TC: Although cities thrive on human activity, vibrancy, and excitement, studies have shown that people need relatively quiet places for respite from the hustle and bustle. When visitors have been surveyed about what draws them to the countryside, a key feature is tranquility. But that isn't silence. What people want are places where nature can be heard and man-made noises are minimized.
BNR: You describe an interesting experiment in which people listened to the same sound but were given visual cues to make them think the sound was either the whoosh of traffic or the whoosh of sea. What are the lessons from that experiment? What role does vision have in our perception of sound?
TC: The experiment showed that connectivity in the brain is altered if people think they are processing man-made noise from a road, compared to natural waves on a beach. Like many current studies in neuroscience, knowing that the connectivity changes in the brains doesn't explain why this is happening or what the changes in the brain mean. But we can draw one important conclusion from the study as it demonstrates that tranquility is not just about what we hear; it's also affected by what we can see.

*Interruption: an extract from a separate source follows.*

Relaxed structures: LiMgC12

In LiMgC12, every Mg atom was replaced by Zn or Cd. Each began in the structure of LiMgC12, and the atoms and the lattice relaxed within its symmetry.

LiCdC12 (P6/mmm), unstable to distortion according to a learned potential, relaxed in PBE (doubtful):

BNR: What are "soundmarks"? Why are they important?
TC: Soundmarks are keynote sounds that define a place. They can be as varied as landmarks: In Vancouver, Canada, the Gastown steam clock marks time not with bells but with whistles; on the Orontes River in Hama, Syria, ancient waterwheels called norias let out loud groans as they slowly rotate; and my travels in the southwestern U.S. were punctuated by the dissonant hoots of Amtrak trains. Globalization risks homogenization of what we hear; we need to celebrate and preserve sounds that make places unique.
BNR: What are some of your favorite sounds?
TC: The musical road in [Lancaster] California was one of my favorites from my travels. As you drive over the pattern of grooves cut into the road, the vibration of the car wheels creates the "William Tell Overture." It's a terrible rendition of the melody because it's badly out of tune. But despite this, it made me smile.
BNR: What effect would you like to have on your readers? What do you most want them to take away from your book?
TC: I would like readers to be a bit more aware of the sounds around them. A lot of noise problems we face, like the tinny music leaking from someone's headphones, are caused by people being inconsiderate of other peoples' aural environment. If we all listened to and cared for the sounds around us, we would start to build a better-sounding world.
BNR: What are your hopes for the future of sound?
TC: As an acoustic engineer, I know that quite a lot of the acoustic defects we have to put up with on a daily basis need not exist. I hope that reading my book will raise awareness of this among the general public who will then demand better acoustics.
BNR: I understand that, at one point, you held the Guinness World Record for the world's largest whoopee cushion. Do you have any plans to reclaim your record?
TC: The world's largest whoopee cushion was built as a prop for a science show I presented at the Royal Albert Hall in London. The physics of a whoopee cushion is similar to what happens in the mouthpiece of a saxophone, and so it was used to illustrate how wind instruments work. A friend of mine broke the record, and I have no plans to break his record.